SETiquette: 7 Things Not to Do on Set

Posted on: Apr 09, 2019

Production crew having issues on set, leading to delays.Photo Credit: Lia Koltyrina /

The importance of Set Etiquette cannot be stressed enough!

The first day of any project is a clean slate for most people (unless you usually run with the same crew), so it’s always a good idea to show caution. We asked our Facebook fans to give us some pointers for Set Etiquette (or SETiequitte for short).  With their help, and a few tips of our own, we have compiled a short list of 7 Things Not to Do on Set.  Whether it is your first show, or you’re a veteran of the industry, these tips might just keep you around for the next project:

1. Don’t unplug anything.

This is one of the biggest “don’ts.” Do not ever unplug anything –especially if you don’t know what you’re unplugging.  Whether it’s a 1K, a practical or the DP’s cell phone charger, don’t risk it! The amount of consequences are endless when you pull a cord out, from loss of audio, video or other on-set data to the loss of your job.

2. Don’t ask the PM, PC or AD “When will we be done?”

This not only looks unprofessional, but it might make the PM, PC or AD angry, and you won’t like them when they’re angry.  Chances are you might be the hundredth person to ask them this, so it’s better not to. If you’re new to the film and TV production world, you’ll learn that days on set can be very long and sometimes tough. Be respectful of everyone’s time and understand that the day’s work is done when it’s done. If you do ask the PM, PC or AD when you’ll be done, you might find your name mysteriously absent from tomorrow’s call sheet.

3. Don’t tell the animal trainer, “My dog can do that.”

Let’s be honest… no they can’t. If there’s an animal trainer on set, they’ve already got a lot on their plate by making sure the animals are fed and ready to do whatever it is they need them to do for the day. Watching them work and telling them your pet can do what they’ve trained the animal they’re working with to do is not a good look for you or the production. Be respectful of the animal trainer, and of course, the animals. They’re working too.

4. Don’t walk into the shot. If you do, act natural.

As a production crew professional, you want to do your best to stay out of the shot when anything’s being filmed. That being said, crew sometimes ends up in the shot when filming. If this happens to you, stay calm and don’t make it obvious that you’re not supposed to be there. Try to be as natural as possible and let the actors do their thing. You could still save the shot.

5. Don’t drink the last Diet Coke.

If you see one last Diet Coke on set, please find something else to drink unless you want to send the EP into a firing frenzy.  They are incredibly busy and have a staggering amount of work to do. There’s a chance that they might’ve had 2 hours of sleep last night and this is their fuel. Let them have it or at least don’t be the one to take the last Diet Coke, water, or last anything for that matter. Common courtesy counts.

6. Don’t ask for an autograph from the talent.
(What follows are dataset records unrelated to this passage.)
Approximate values from a learned model for materials that may not exist.

At the ML-r²SCAN+rVV10 level, amorphous Hf₀.₃₆Zr₀.₃₆La₀.₂₈O₁.₈₆ (remark: a learned potential made the glass) shows a ΔE_f of -3.74 eV per atom.
At the ML-r²SCAN+rVV10 level, amorphous Zr₀.₅₆Ti₀.₃₉Nb₀.₀₅O₂.₀₂ (remark: a learned potential made the glass) shows a ΔE_f of -3.48 eV per atom.
At the ML-r²SCAN+rVV10 level, amorphous Zn66Sr18Al11N5 oxide (remark: a learned potential made the glass) shows a ΔE_f of -2.10 eV per atom.
At the ML-r²SCAN+rVV10 level, amorphous Pb₀.₆₈As₀.₃₂ (remark: a learned potential made the glass) shows a ΔE_f of -0.01 eV per atom.
At the ML-r²SCAN+rVV10 level, amorphous Al₀.₃₉B₀.₆₁ (mass density 2.279 g cm⁻³) (remark: a learned potential made the glass) shows a ΔE_f of 0.16 eV per atom.
According to ML-r²SCAN+rVV10, amorphous Ta10Se90 (remark: a learned potential made the glass) has a ΔE_f of -0.13 eV per atom.
At the ML-r²SCAN+rVV10 level, amorphous Nb₀.₇₅Zr₀.₁₆Ge₀.₀₉O₂.₃₈ (remark: a learned potential made the glass) shows a ΔE_f of -2.87 eV per atom.
At the ML-r²SCAN+rVV10 level, amorphous Sn70Ba24Ni6 oxide (remark: a learned potential made the glass) shows a ΔE_f of -2.00 eV per atom.
At the ML-r²SCAN+rVV10 level, amorphous hafnium aluminum zirconium lanthanum oxynitride (Al/(Hf+Al+Zr+La) = 0.28, Zr/(Hf+Al+Zr+La) = 0.14, La/(Hf+Al+Zr+La) = 0.04, N/(N+O) = 0.4) (remark: a learned potential made the glass) shows a ΔE_f of -2.75 eV per atom.
At the ML-r²SCAN+rVV10 level, amorphous Si₀.₅₁Al₀.₂₆Mg₀.₂₃O₁.₆₄ (remark: a learned potential made the glass) shows a ΔE_f of -3.03 eV per atom.
At the ML-DFT-r2SCAN level, amorphous Zr₀.₆₇B₀.₁₈P₀.₁₅ (remark: a learned potential made the glass) shows a ΔE_f of -0.55 eV per atom.
According to ML-r²SCAN+rVV10, amorphous Ti₀.₅₆Ta₀.₂₅Ge₀.₁Nb₀.₀₉O₂.₁₇ (remark: a learned potential made the glass) has a ΔE_f of -3.02 eV per atom.
At the ML-r²SCAN+rVV10 level, amorphous Zn79Ta21 at 2.268 g/cm³ (remark: a learned potential made the glass) shows a ΔE_f of 0.20 eV per atom.
At the ML-DFT-r2SCAN level, amorphous W₀.₇₈Mo₀.₁₃B₀.₀₉ (remark: a learned potential made the glass) shows a ΔE_f of 0.33 eV per atom.
At the ML-r²SCAN+rVV10 level, amorphous Al₀.₅₆Mg₀.₂₂Hf₀.₂₂O₁.₅ (remark: a learned potential made the glass) shows a ΔE_f of -3.31 eV per atom.
According to ML-r²SCAN+rVV10, amorphous In₀.₇Sn₀.₁₈Si₀.₁₂O₁.₆₅ (remark: a learned potential made the glass) has a ΔE_f of -1.93 eV per atom.
At the ML-r²SCAN+rVV10 level, amorphous Si75Ba25 oxide (remark: a learned potential made the glass) shows a ΔE_f of -3.09 eV per atom.
According to ML-DFT-r2SCAN, amorphous Sc70Ge22Zr8 (remark: a learned potential made the glass) has a ΔE_f of -0.35 eV per atom.
According to ML-r²SCAN+rVV10, amorphous aluminum silicon oxynitride (Si/(Al+Si) = 0.35, N/(N+O) = 0.16) (remark: a learned potential made the glass) has a ΔE_f of -2.77 eV per atom.
According to ML-r²SCAN+rVV10, amorphous Al₀.₅₇Ti₀.₂₄La₀.₁₉O₁.₆₂ (remark: a learned potential made the glass) has a ΔE_f of -3.38 eV per atom.
At the ML-r²SCAN+rVV10 level, amorphous Ga₀.₆₉In₀.₁₇Zn₀.₀₈Al₀.₀₆O₁.₄₆ (remark: a learned potential made the glass) shows a ΔE_f of -2.01 eV per atom.
According to ML-r²SCAN+rVV10, amorphous Al23Te32Se45 (remark: a learned potential made the glass) has a ΔE_f of -0.41 eV per atom.
At the ML-r²SCAN+rVV10 level, amorphous Ti₀.₀₇Ge₀.₃₂Te₀.₆₁ (remark: a learned potential made the glass) shows a ΔE_f of -0.03 eV per atom.
At the ML-r²SCAN+rVV10 level, amorphous In49Sn40Al11 oxide (remark: a learned potential made the glass) shows a ΔE_f of -1.91 eV per atom.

Surrogate-model predictions (not first-principles results)

* amorphous SiO2/HfO2 gate stack with 75% Y–25% Sm oxide dipole layer: ML-r²SCAN (remark: a learned potential made the glass; this method failed a lab check; the HfO2 is largely crystalline) threshold voltage shift ΔVth -0.420 V
* rhombohedral ZnMn4O5 (R3m), (11-20) surface, from the bulk band edges: ML-r²SCAN ionization potential 4.38 eV
* monoclinic ZnV2MgS2O4 (P2_1): ML-r²SCAN shear modulus 37.0 GPa
* a-Al0.6Sr0.4O1.3 gate dielectric on ML MoSe2: ML-r2SCAN with hybrid band edges (remark: a learned potential made the glass; this method failed a lab check) conduction band offset (Al0.6Sr0.4O1.3 relative to MoSe2) 2.91 eV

Formula, Space group, Method, Cohesive energy Ec including the spin-orbit interaction [eV/atom]
Zr6NbAu5, Cmmm, ML-DFT-r2SCAN, 5.30
ordered Ba0.75Sr2.25MgPt2, Pm, ML-DFT-r2SCAN, 3.62
Sr2TiGeO6, Fm-3m, ML-DFT-r2SCAN, 5.87
Nb4AuN2Al, P-6m2, ML-DFT-r2SCAN, 6.11
Hf-Ga-Ni-Ag compound HfGaNiAg, Pmmm, ML-DFT-r2SCAN, 4.33
Hf5Ti5C6, Amm2, ML-DFT-r2SCAN, 7.03
zirconium phosphide Zr2P, Pnma, ML-DFT-r2SCAN, 6.06
Th2Cr3Ga3Ni20Pd, P4/mmm, ML-DFT-r2SCAN, 4.55
La-Pt-Ag-Ga compound LaPtAg2Ga, Cm, ML-DFT-r2SCAN, 4.08
LaAlSn, Pnma, ML-DFT-r2SCAN, 4.16
magnesium indium germanide Mg3In4Ge2, C2/c, ML-DFT-r2SCAN, 2.42
Ta-Pd compound TaPd4, I4/m, ML-DFT-r2SCAN, 5.22
SrLaBi2Sb2Te2Se14, P2_1/c, ML-r²SCAN+rVV10, 3.24
Na4H2IBr, P2/m, ML-r²SCAN+rVV10, 2.39
lanthanum platinum iridium silicide LaPtIrSi2, I-4m2, ML-DFT-r2SCAN, 6.02
cesium iridium telluride Cs4Ir6Te13, C2/c, ML-r²SCAN+rVV10, 3.68
Hf3Mg6Zn3Ga3P4, Cm, ML-r²SCAN+rVV10, 3.58
Ti-Ta-Rh compound Ti5Ta2Rh, Fmm2, ML-DFT-r2SCAN, 5.62
Ti-Ru-Ni-Al compound TiRuNiAl, F-43m, ML-DFT-r2SCAN, 5.43
Pd-Pt-Zn compound PdPtZn, Cm, ML-DFT-r2SCAN, 4.05
strontium magnesium bismuth hydride SrMgBiH, P4/nmm, ML-DFT-r2SCAN, 2.57
As3O4F, P2/c, ML-DFT-r2SCAN, 4.01
TlOH, R3m, ML-DFT-r2SCAN, 2.93
titanium tantalum oxide Ti4TaO5, P4/mmm, ML-DFT-r2SCAN, 6.63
Surrogate-model predictions for known or invented materials (not calculations)

compound	space group	functional	ionic part of the relative permittivity
CuFeTi2O6	P1	ML-PBEsol+U	20.5
CaSi3SnMoO12	P-6c2	ML-DFT (r2SCAN)	6.7
Pb2I2ClO2F	P-1	ML-DFT (r2SCAN)	29.6
Th3ZrO8	P1	ML-DFT (r2SCAN)	18.9
AgCd2InSe4	I-42m	ML-r2SCAN and r2SCAN+rVV10	3.07
Bi2V4O13	C2/c	ML-DFT (r2SCAN)	26.1
beryllium iodide (BeI2)	Ibam	ML-r2SCAN and r2SCAN+rVV10	0.99
AgZn2BS4	Amm2	ML-DFT (r2SCAN)	3.03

Just because you’re working with actors, sometimes very famous ones, it doesn’t mean that you get to meet them or have the right to ask them to sign something. You both have jobs to do to make sure that the production goes the best it possibly can. The actors have to focus on their roles, and you have to focus on your own responsibilities. Respect the talent, and they’ll respect you. It also hurts the credibility of the production crew and company if they have staff asking talent for autographs. Please don’t be that person.
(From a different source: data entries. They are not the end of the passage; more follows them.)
According to ML-DFT-r2SCAN, OsYRbH6 (space group F-43m, #216) has an estimated E_gap of 2.89 eV.

According to ML-r2SCAN+rVV10, In2AuKS4 (space group P-3m1, #164) has an estimated E_gap of 1.52 eV.

At the ML-DFT-r2SCAN level, V2Ir3Fe (space group P4/mmm) shows an estimated E_gap of 0.00 eV.

According to ML-r2SCAN+rVV10, AlCu3P2 (space group Pmm2, #25) has an estimated E_gap of 0.00 eV.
formula & space group & functional & remark & ω_max(Γ) [cm-1] \\
\hline
Tl6SnGe4F28 & P-43m & ML-r²SCAN+rVV10 & without LO-TO splitting & 681 \\
BaZn2(BO3)2 & Fddd & ML-DFT-r2SCAN & without LO-TO splitting & 1292 \\
BiCoVO5 & R3c & ML-r²SCAN+U+rVV10 & without LO-TO splitting & 882 \\
TiCo2Ir & P4/mmm & ML-DFT-r2SCAN & without LO-TO splitting & 275 \\
ZnNiP2S6 & C2 & ML-r²SCAN+rVV10 & without LO-TO splitting & 586 \\
SiAg4Se3S7 & I-4m2 & ML-DFT-r2SCAN & without LO-TO splitting & 510 \\
BaAgBiTe3 & P21/m & ML-r²SCAN+rVV10 & without LO-TO splitting & 136 \\
ordered NaBr0.5Cl0.5 & R-3m & ML-r²SCANh & without LO-TO splitting & 214 \\
Li3LaTe6As6S6 & R-3 & ML-r²SCAN+rVV10 & without LO-TO splitting & 350 \\
Bi2Ge2Se5 & P-3m1 & ML-DFT-r2SCAN & without LO-TO splitting & 193 \\
Cu2ZnGeTe3Se & Cm & ML-r²SCAN+rVV10 & without LO-TO splitting & 241 \\
Nd3AgSiSe7 & P63 & ML-DFT-r2SCAN & without LO-TO splitting & 433 \\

Properties predicted by machine learning for materials that may not exist:

Formula, Theory, Shortest distance across [Å]
Immm Nb3B4(001) on Ia-3 Lu2O3(100), ML-r²SCAN+rVV10, 1.97
C2/m Hf2Te(001) on Fd-3m Si(111), ML-r²SCAN+rVV10, 2.65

Learned estimates of DFT results for possibly hypothetical materials:

Task: estimate the ML-DFT (r2SCAN) result for ScNi on InP (110).
Answer: interface energy E_int -1.1 J/m^2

Crystal  Space group  Case  Functional  Result
Co2Zn13  P-1, triclinic  (1-10)-oriented surface  an ML model of the study of adsorption in HSE06 (starting from r2SCAN's structures)  adsorption energy of C by HSE06 3.07 eV
Fe2STe7Ti3  P1, triclinic  (01-1)-oriented surface  an ML model of the study of adsorption in HSE06+D4 (starting from r2SCAN's structures)  adsorption energy of CO by HSE06+D4 -0.77 eV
# Values estimated by a neural network for known or invented materials (not simulated directly)

At the ML-r²SCAN level, MnGa26Cu6Ru3 (Cmmm) shows an interband ε2 (3 eV) of 20.5.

- SrCaZn2Se2F2 (P-4): ML-r²SCAN polaron-renormalized hole effective mass 1.75 m_0
- monoclinic Ba2Sn2Pt2Se3O7 (No. 4): ML-r2SCAN+rVV10 and r2SCAN polaron-renormalized hole effective mass 4.5 m_0
- orthorhombic SrLu2Se4 (No. 62): ML-r2SCAN+rVV10 and r2SCAN polaron-renormalized hole effective mass 1.03 m_0
- orthorhombic La2C2S4O7 (No. 56): ML-r²SCAN polaron-renormalized hole effective mass 7.5 m_0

Approximate values from a learned model for materials that may not exist:

crystal & space group & case & theory & result \\
\hline
cubic Ba2PaVCrO7 & Fm-3m & - & ML-r²SCAN+U & hole mass 4.2 m0 \\
InPO4·2H2O & P21/c & at 300 K & ML-DFT (r2SCAN) & phonon thermal conductivity of the isotopically pure crystal 2.21 W m-1 K-1 \\
orthorhombic C2H5ClZn & Pbca & (210) facet & an ML model of the study of adsorption in HSE06 (starting from r²SCAN's structures) & hybrid-DFT (HSE06) adsorption energy for *H 1.13 eV \\
hexagonal Ba2SrCa9Se12 & P6_3mc & - & ML-DD-RSH-CAM with spin-orbit coupling & estimated Eg 3.42 eV \\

7. Don’t touch equipment that doesn’t belong to your department.

Camera Ops touch cameras, Electricians touch lights and sound engineers don’t touch any of those things. If you see equipment that you don’t normally work with or know that it belongs to a different department than yours, please don’t touch or use it. If it appears to be misplaced, ask your department head or someone from the department it belongs to about it and they’ll know what to do. And don’t even think about taking the Key Grip’s C-Stands!